A United Nations team will visit flood-hit areas of North Korea to consider possible aid, a UN official said Tuesday after Pyongyang reported scores dead and tens of thousands homeless.
The country’s official news agency published photographs which appeared to show large swathes of submerged land, and people wading through thigh-high water or taking refuge on rooftops.
UN officials already based in the North would visit the two worst-affected counties “to see what help if any the UN country team can provide”, said UNICEF’s Bangkok-based regional spokesman Christoper de Bono by email.
The flooding represents a challenge for Kim Jong-Un, new leader of a country which has grappled with severe food shortages since a famine in the 1990s killed hundreds of thousands.
Following a visit to the country, UN agencies estimated last November that three million people would need food aid this year.
Widespread deforestation, to collect firewood or clear land for agriculture, has made the impoverished nation increasingly prone to serious flooding which disrupts agriculture.
On Saturday the official news agency said a week-long flood earlier in July had left 88 dead, injured 134, and made almost 63,000 people homeless.
More than 30,000 hectares (74,000 acres) of crops were washed away or submerged, with roads and factories destroyed, it said.

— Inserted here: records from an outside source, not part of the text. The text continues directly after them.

Task: estimate the DFT (PBEsol) result for ordered Zr₀.₅Ti₀.₅Si [No. 11] (remark: doubtful: it includes the strain energy of another functional's geometry).
Answer: heat of formation -0.92 eV/atom

Task: estimate the DFT-LDA result for AuCuSn2 [Pnnm] (remark: doubtful: it includes the strain energy of another functional's geometry).
Answer: heat of formation -0.05 eV/atom

Q: What does DFT (PBE) give for AuLi₃ [No. 225] (remark: doubtful: it includes the strain energy of another functional's geometry)?
A: The heat of formation is -0.41 eV/atom.

Q: What does revPBE+D3(BJ) give for Bi₃Na₄SbSe₈ [No. 166] (remark: doubtful: it includes the strain energy of another functional's geometry)?
A: The heat of formation is -0.74 eV/atom.

Task: estimate the DFT (PBEsol) result for Ag2BiNbO6 [R3].
Answer: heat of formation -1.24 eV/atom

Task: estimate the WC result for ordered RuGa₀.₅Al₀.₅ [No. 123] (remark: doubtful: it includes the strain energy of another functional's geometry).
Answer: heat of formation -0.47 eV/atom

Task: estimate the DFT (r2SCAN) result for a two-dimensional structure of ordered Sn₀.₇₅Ge₀.₂₅SSe (remark: doubtful: it includes the strain energy of another functional's geometry).
Answer: heat of formation -0.36 eV/atom

Q: What does DFT (PBEsol) give for PbSO3 [P21/m]?
A: The heat of formation is -1.39 eV/atom.
Experimentally, PbSO3 (phase not stated) has a formation enthalpy of -669.9 kJ/mol (298 K).

Task: estimate the DFT (PBE) result for FeNi₂Pt [No. 187].
Answer: heat of formation -0.01 eV/atom

Task: estimate the DFT-LDA result for VSnSe4 [C2/m] (remark: doubtful: it includes the strain energy of another functional's geometry).
Answer: heat of formation -0.44 eV/atom

Q: What does DFT (PBE) give for CdGeO₄Zn [No. 51]?
A: The heat of formation is -1.34 eV/atom.

Task: estimate the PBE+D3(BJ) result for ordered BiOBr₀.₅Cl₀.₅ [No. 74].
Answer: heat of formation -1.35 eV/atom

Q: What does DFT-LDA give for ordered Mg₀.₅Cd₀.₅GeAs₂ [No. 82] (remark: doubtful: it includes the strain energy of another functional's geometry)?
A: The heat of formation is -0.14 eV/atom.

Task: estimate the DFT (PBEsol) result for CdO₄SiZn [No. 24].
Answer: heat of formation -1.96 eV/atom

Q: What does rSCAN give for PdSi₂Ti [No. 31] (remark: doubtful: it includes the strain energy of another functional's geometry)?
A: The heat of formation is -0.49 eV/atom.

Task: estimate the DFT-LDA result for ordered In₀.₅Ga₀.₅ [No. 221] (remark: doubtful: it includes the strain energy of another functional's geometry).
Answer: heat of formation 0.07 eV/atom

Q: What does SevenNet-l3i5 (machine-learned potential) give for Be2Zn2Se3Te [Pmm2]?
A: The heat of formation is -0.65 eV/atom.

Q: What does r2SCAN+rVV10 give for Mo₂ReS₄TaTe₄ [No. 6] (remark: doubtful: it includes the strain energy of another functional's geometry)?
A: The heat of formation is -0.60 eV/atom.

Task: estimate the MACE-MPA-0 (machine-learned potential) result for a two-dimensional structure of ordered Sn₀.₅Ge₀.₅Bi₂Se₄.
Answer: heat of formation -0.36 eV/atom

Task: estimate the PET-MAD-S 1.6 (machine-learned potential) result for C14 Laves phase CaLi₂.
Answer: heat of formation -0.02 eV/atom
In experiments on CaLi2 (P63/mmc), the formation enthalpy is -8.701 kJ/mol (solution calorimetry in liquid Sn).

Task: estimate the DFT (PBEsol) result for HfTa2Ge4Si2 [P2].
Answer: heat of formation -0.46 eV/atom

Task: estimate the DFT (r2SCAN) result for Co₃Ni₂Pt₂ [No. 139] (remark: doubtful: it includes the strain energy of another functional's geometry).
Answer: heat of formation -0.05 eV/atom

Task: estimate the MACE-MPA-0 (machine-learned potential) result for Co₂NiSi₂V [No. 11].
Answer: heat of formation -0.52 eV/atom

Q: What does SevenNet-0 (machine-learned potential) give for Mn2AlAs [P21]?
A: The heat of formation is -0.26 eV/atom.

Task: estimate the r2SCAN+D3(BJ)+SOC result for a two-dimensional structure of ordered HfS₁.₅Se₀.₅ [No. 8] (1 layer thick).
Answer: heat of formation -1.73 eV/atom

Task: estimate the DFT-LDA result for ordered Cd₀.₅Hg₀.₅Te [No. 156] (remark: doubtful: it includes the strain energy of another functional's geometry).
Answer: heat of formation -0.20 eV/atom

Q: What does DFT-LDA give for N₂OTi₂ [No. 36] (remark: doubtful: it includes the strain energy of another functional's geometry)?
A: The heat of formation is -2.12 eV/atom.

Q: What does DFT (r2SCAN) give for BiLiO₃ [No. 148]?
A: The heat of formation is -1.29 eV/atom.

Q: What does DFT (r2SCAN) give for As₂H₅O₁₀P [No. 2] (remark: doubtful: it includes the strain energy of another functional's geometry)?
A: The heat of formation is -1.32 eV/atom.

Task: estimate the DFT-LDA result for IPTi [No. 156].
Answer: heat of formation -0.81 eV/atom

Task: estimate the DFT (PBEsol) result for AlIn₂N₈Sc₄Y [No. 12].
Answer: heat of formation -1.31 eV/atom

Q: What does PBE+D3 give for Cd8Zn4Se5S3Te4 [P1] (remark: doubtful: it includes the strain energy of another functional's geometry)?
A: The heat of formation is -0.58 eV/atom.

On Sunday state media reported strong winds and heavy rain were battering parts of the country, including the capital Pyongyang. The official news agency predicted that “most regions will face huge damage”.
The United States reached a deal in February this year to offer the North 240,000 tonnes of food in return for a freeze on nuclear and missile tests.
But the plan was scrapped after Pyongyang’s failed rocket launch in April, seen by the US and its allies as an attempted ballistic missile test.